PDA

View Full Version : How to use QNetworkAccessManager to crawl a lot of webpage in the same time?



momo
11th August 2015, 03:27
Hello everyone,

I want to use QNetworkAccessManager to crawl some webpage in one website, the url of webpage is regular so I wrote some codes like this:


QNetworkAccessManager* pManager = new QNetworkAccessManager(this);
connect(pManager, SIGNAL(finished(QNetworkReply*)), this, SLOT(read(QNetworkReply*)));

int iPageCount = 2000;
for (int i = 0; i < iPageCount; ++i)
{
QNetworkRequest request;
request.setUrl(QString("http://www.abc.com/%1.html").arg(QString::number(i)));

pManager->get(request);
}

But the codes did not worked correctly, I can not get any data in read(QNetworkReply*).
Is there any mistake in my code? Or is there have another solution for my demand?

jefftee
11th August 2015, 06:47
Do you have an event loop running?

The requests will all be performed asynchronously, so until you return from whatever method you're executing above and re-enter your event loop, you won't receive any signals.

anda_skoa
11th August 2015, 08:33
But the codes did not worked correctly, I can not get any data in read(QNetworkReply*).
Is there any mistake in my code?

You forgot to post the code of that method. Hard to tell if you have a mistake in your code without seeing it.

Cheers,
_

momo
13th August 2015, 09:36
Do you have an event loop running?

The requests will all be performed asynchronously, so until you return from whatever method you're executing above and re-enter your event loop, you won't receive any signals.

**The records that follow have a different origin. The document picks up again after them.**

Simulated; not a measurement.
{"material": "amorphous Zr₉₅Sr₅ oxide", "nominal_atomic_percent": {"O": 66.1, "Sr": 1.69, "Zr": 32.2}, "how_its_cells_were_made": "The learned potential PET-MAD-S 1.6 cooled 6 melts of about 100 atoms (starting temperature 3700 to 4000 K) at 81 to 260 K/ps, with its pressure corrected to DFT's, to 45% of their starting temperature, and then to 300 K in a few ps. VASP, in r²SCAN+rVV10 without spin, then relaxed each glass's atoms and volume at 0 K. Springs kept the hot anions from pairing. So fast a quench leaves more disorder than a real glass has, and the composition may really crystallise or unmix.", "cells": 6, "density": {"method": "The volume that VASP's r²SCAN+rVV10 gave after the learned potential's quench.", "known_error": "It was 4% from the measured density (root mean square) in 45 oxide glasses and dense films.", "g_per_cm3": 5.5}, "thermal_conductivity": {"method": "Calculated by the harmonic theory of Allen and Feldman, in r²SCAN+rVV10 without spin, by our plane-wave PAW DFT code. That relaxed each cell's atoms again at its volume, to 0.003 eV/Å, and found its force constants by perturbation theory, at 500 eV and Γ. They were interpolated to 4×4×4 wavevectors, with the long-ranged forces of the Born charges. A mode's diffusivity sums its couplings to the others by the heat flux, and we gave that sum's delta function a Gaussian's standard deviation of 1.1 to 1.2 meV, which is four spacings of the lower half of the modes. The modes have Bose–Einstein statistics, and the structure is frozen at every temperature. Anharmonicity, the long free paths of sound waves, any electrons' heat and a film's interfaces are left out.", "known_error": "It usually reads low, and it failed its check on films. For about 55 bulk oxide glasses at room temperature, it gave a median 0.8 of the measured value, and 0.65 to 1.1 for eight in ten. About a quarter of those were measured as diffusivities, which we multiplied by our own heat capacities. For 19 oxide and nitride films the median was 0.8 too, but that range was 0.5 to 1.6, and it predicted the changes between one laboratory's films no better than assuming none. In–Zn and In–Ga–Zn oxides read 0.45 to 0.75, and no oxide of Hf or Zr could be checked. Other temperatures are nearly unchecked, and the cold values can be much lower still, as Si₃N₄'s was at 100 K.", "numerical_tests": "In tests on three to fourteen oxide cells each, other k-points, a higher cutoff or HSE06 moved the value at 300 K by under 2%. Twice the atoms moved Al₂O₃'s by 2%, and SiO₂'s by −1 ± 8%. VASP's force constants, with our own sum, agreed within 3% in two cells.", "cautions": ["Some of these results are doubtful; see the notes after them."], "at_300_k_w_per_m_k": 1.03, "its_standard_error_over_the_cells": 0.03, "by_cell_at_300_k_w_per_m_k": {"1": 1.08, "2": 1.1, "3": 0.965, "4": 0.941, "5": 1.07, "6": 1.05}, "thermal_diffusivity_at_300_k_mm2_per_s": 0.409, "by_temperature_w_per_m_k": {"100 K": 0.492, "150 K": 0.706, "200 K": 0.857, "250 K": 0.961, "300 K": 1.03, "400 K": 1.12, "500 K": 1.17, "600 K": 1.2}, "notes_on_the_results": {"cautions": ["In cell 1, the Bragg reflections are near or over our limit for a glass, so there may be some crystalline order."]}}, "minimum_thermal_conductivity": {"method": "Cahill and Pohl's formula, for comparison, with the speeds of sound from Voigt's averages of VASP's r²SCAN+rVV10 elastic constants. For those a learned potential proposed how the ions follow a strain.", "known_error": "For about 75 oxides and nitrides, the value at 300 K was a median 1.0 times the measured one, and 0.7 to 1.6 for eight in ten. Such cells' Young's moduli average about a fifth under the measured ones, so the speeds are probably a tenth low.", "longitudinal_and_transverse_speeds_km_per_s": [6.01, 3.13], "at_300_k_w_per_m_k": 1.1, "at_high_temperature_w_per_m_k": 1.3}, "thermodynamics": {"method": "Our harmonic sums over the same r²SCAN+rVV10 modes of our DFT code, at constant volume.", "known_error": "They weren't checked against measurements. They leave out anharmonicity, expansion, the glass transition and the configurational entropy.", "heat_capacity_j_per_g_k": {"100 K": 0.176, "150 K": 0.279, "200 K": 0.359, "250 K": 0.417, "300 K": 0.459, "400 K": 0.511, "500 K": 0.54, "600 K": 0.557}, "vibrational_entropy_at_300_k_j_per_k_and_mole_of_atoms": 18.9, "zero_point_energy_mev_per_atom": 67.6}, "vibrations": {"method": "Our sums over the same harmonic r²SCAN+rVV10 modes and Allen–Feldman diffusivities of our DFT code, with the cells pooled. A participation ratio is 1 where all atoms share a mode's energy equally.", "known_error": "They weren't checked against measurements. In four cells of various glasses, VASP's wavenumbers agreed within about 5 cm⁻¹ (root mean square). So small a cell describes the lowest band poorly, and overstates a localised mode's participation ratio.", "columns": ["per cent of the modes", "their mean diffusivity in mm²/s", "per cent of the conductivity at 300 K", "their mean participation ratio at Γ", "per cent of the infrared intensity at Γ, by the Born charges of every cell"], "by_wavenumber_per_cm": {"0 to 50": [0.9, 1.346, 4.0, 0.18, 0.0], "50 to 100": [5.3, 0.639, 10.8, 0.25, 0.8], "100 to 150": [8.9, 0.522, 14.5, 0.31, 1.7], "150 to 200": [9.2, 0.491, 13.7, 0.37, 3.8], "200 to 250": [9.1, 0.437, 11.6, 0.42, 7.7], "250 to 300": [9.0, 0.379, 9.5, 0.44, 11.4], "300 to 350": [8.5, 0.338, 7.5, 0.45, 14.7], "350 to 400": [8.4, 0.337, 7.0, 0.43, 18.1], "400 to 450": [7.7, 0.333, 5.9, 0.4, 14.3], "450 to 500": [7.4, 0.316, 5.0, 0.38, 9.3], "500 to 550": [6.9, 0.285, 3.8, 0.35, 7.6], "550 to 600": [5.6, 0.263, 2.6, 0.3, 4.1], "600 to 650": [3.1, 0.223, 1.1, 0.29, 1.7], "650 to 700": [3.6, 0.274, 1.4, 0.29, 1.4], "700 to 750": [3.4, 0.252, 1.1, 0.23, 1.7], "750 to 800": [2.2, 0.195, 0.5, 0.14, 1.2], "800 to 850": [0.7, 0.058, 0.0, 0.04, 0.5], "850 to 900": [0.1, 0.028, 0.0, 0.02, 0.1]}}, "dielectric_response": {"method": "Perturbation theory in r²SCAN+rVV10 by our DFT code, on a shifted 2×2×2 mesh, with the ions' part from the harmonic modes at Γ. One soft mode can dominate that part in a cell, so these are medians over every cell.", "known_error": "These weren't themselves checked against measurements. In 356 oxide cells both constants were a median 2% above those of a method in VASP, whose static constant erred by about 25% against measured oxides. That one was 1.6 to 1.8 times too high for five of nine films with much La or Zr, and only 0.4 to 0.6 of the four highest measured constants, those of Nb₂O₅, SrTa₂O₆, LaLuO₃ and a bismuth borate.", "electronic_dielectric_constant": 4.76, "static_dielectric_constant": 24.1, "mean_born_charges_e": {"O": -2.58, "Sr": 2.7, "Zr": 5.14}}, "notes_on_the_results": {"remarks": ["2 of the 6 melts showed Bragg peaks at first, and ended amorphous only when cooled again, faster."]}, "run_times": ["r²SCAN+rVV10 relaxation, perturbation theory with a field and Allen–Feldman sums in our DFT code, 6 runs (100 to 101 atoms): 491 to 633 s each on 16 vCPUs (AMD EPYC)."]}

C 1.498 0.191 1.190; H 2.213 0.904 0.753; H 1.125 0.566 2.153; H 1.971 -0.789 1.343; C 0.040 -0.732 -2.780; N 0.705 -0.707 -1.478; H 0.807 -0.697 -3.567; H -0.609 0.146 -2.887; H -0.561 -1.646 -2.909; H 1.364 -1.464 -1.325"}}], "run_times": ["ωB97X-D3(BJ) relaxations of a neutral species, with its vibrations, and its single points in four functionals and with spin–orbit coupling, and its ions at that structure, its Hartree–Fock orbitals and its dipole in small fields, in PySCF, 5 runs (4 to 15 atoms): 35 to 735 s each on 4 vCPUs (AMD EPYC, Intel Xeon).", "CCSD(T) in a quadruple-zeta basis, in PySCF, 6 runs (11 to 15 atoms): 89 to 1,316 s each on 8 vCPUs (AMD EPYC, Intel Xeon).", "search over the ions' shapes, conformers and spins, with the learned potential OrbMol-v2, 5 runs (4 to 15 atoms): 24 to 92 s each on 4 vCPUs (AMD EPYC).", "ωB97X-D3(BJ) relaxations of a cation, with its vibrations, and its single points in four functionals and with spin–orbit coupling, in PySCF, 5 runs (4 to 15 atoms): 17 to 1,004 s each on 4 vCPUs (AMD EPYC).", "ωB97X-D3(BJ) relaxations of an anion, in PySCF (15 atoms): 623 s on 4 vCPUs (AMD EPYC).", "search over shapes, conformers and spins, with the learned potential OrbMol-v2 (11 atoms): 24 s on 4 vCPUs (AMD EPYC).", "ωB97X-D3(BJ) relaxations of an anion, with its vibrations, and its single points in four functionals and with spin–orbit coupling, in PySCF, 4 runs (4 to 11 atoms): 29 to 679 s each on 4 vCPUs (AMD EPYC).", "CCSD(T) in a quadruple-zeta basis, in PySCF, 9 runs (4 to 9 atoms): 9 to 266 s each on 4 vCPUs (AMD EPYC, Intel Xeon)."]}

1.13}, "raises_the_upper_ends_levels_against_the_lowers_by_eV": {"r2SCAN": 0.41}}, {"relaxed_in": "r2SCAN", "place": "the third atomic layer of Si", "sort": "in place of Si", "height_over_the_boundary_A": -3.0, "neighbours": "3 Si at 2.63 to 2.67 Å", "replaces_atom": 118, "largest_move_of_another_atom_A": 1.3, "counts_as_the_interface": true, "energy_eV": {"r2SCAN": 0.51, "HSE06": 0.4}, "electron_barrier_shift_eV": {"r2SCAN": -0.07, "HSE06": -0.06}}, {"relaxed_in": "r2SCAN", "place": "the second atomic layer of Si", "sort": "in place of Si", "height_over_the_boundary_A": -1.7, "neighbours": "4 Si at 2.65 to 2.99 Å and 1 Ti at 3.32 Å", "replaces_atom": 113, "counts_as_the_interface": true, "energy_eV": {"r2SCAN": 0.26}, "electron_barrier_shift_eV": {"r2SCAN": -0.07}}, {"relaxed_in": "r2SCAN", "place": "the first atomic layer of Si", "sort": "in place of Si", "height_over_the_boundary_A": -0.7, "neighbours": "3 Si at 2.65 to 2.89 Å and 2 Ti at 2.78 to 3.20 Å", "replaces_atom": 132, "counts_as_the_interface": true, "energy_eV": {"r2SCAN": 0.3}, "electron_barrier_shift_eV": {"r2SCAN": -0.11}}, {"relaxed_in": "r2SCAN", "place": "the first atomic layer of Si", "sort": "in place of Si", "height_over_the_boundary_A": -0.6, "neighbours": "3 Si at 2.70 to 2.90 Å and 2 Ti at 3.00 to 3.17 Å", "replaces_atom": 132, "an_atom_beside_it_bonds_to_one_beside_its_copy_in_the_next_cell": true, "largest_move_of_another_atom_A": 1.0, "counts_as_the_interface": true, "energy_eV": {"r2SCAN": 0.0, "HSE06": 0.0}, "electron_barrier_shift_eV": {"r2SCAN": null, "HSE06": null}}, {"relaxed_in": "r2SCAN", "place": "the first atomic layer of Si", "sort": "in place of Si", "height_over_the_boundary_A": -0.3, "neighbours": "3 Si at 2.66 to 2.79 Å and 3 Ti at 2.88 to 3.30 Å", "replaces_atom":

You mean that I need to set a flag to make "for" loop blocked until I received the previous reply?


void class1::fun1()
{
QNetworkAccessManager* pManager = new QNetworkAccessManager(this);
connect(pManager, SIGNAL(finished(QNetworkReply*)), this, SLOT(read(QNetworkReply*)));

int iPageCount = 2000;
for (int i = 0; i < iPageCount; ++i)
{
QNetworkRequest request;
request.setUrl(QString("http://www.abc.com/%1.html").arg(QString::number(i)));

pManager->get(request);

m_bFlag = true;

while (m_bFlag)
{
qApp->processEvents();
}
}
}

void class1::read(QNetworkReply* pReply)
{
QByteArray array = pReply->readAll();
pReply->abort();
pReply->close();
pReply->deleteLater();
m_bFlag = false;
}



You forgot to post the code of that method. Hard to tell if you have a mistake in your code without seeing it.

Cheers,
_

That code just to read the byte array and called a function to parsed it, like this:


void class1::read(QNetworkReply* pReply)
{
QByteArray array = pReply->readAll();

pReply->abort();
pReply->close();
pReply->deleteLater();

parse(array);
}

void class1::parse(const QByteArray& array)
{
...
}

anda_skoa
13th August 2015, 11:06
You mean that I need to set a flag to make "for" loop blocked until I received the previous reply?

No.
The loop just schedules downloads, each call to QNetworkAccessManager::get() puts a request into the QNAM's internal queue which it then processes once event processing commences.

So you need to make sure that the execution flow returns to the event loop after the method is finished.



That code just to read the byte array and called a function to parsed it, like this:

So read(QNetworkReply*) is being called but "array" is empty?
Have you checked the error() of "pReply"?

Cheers,
_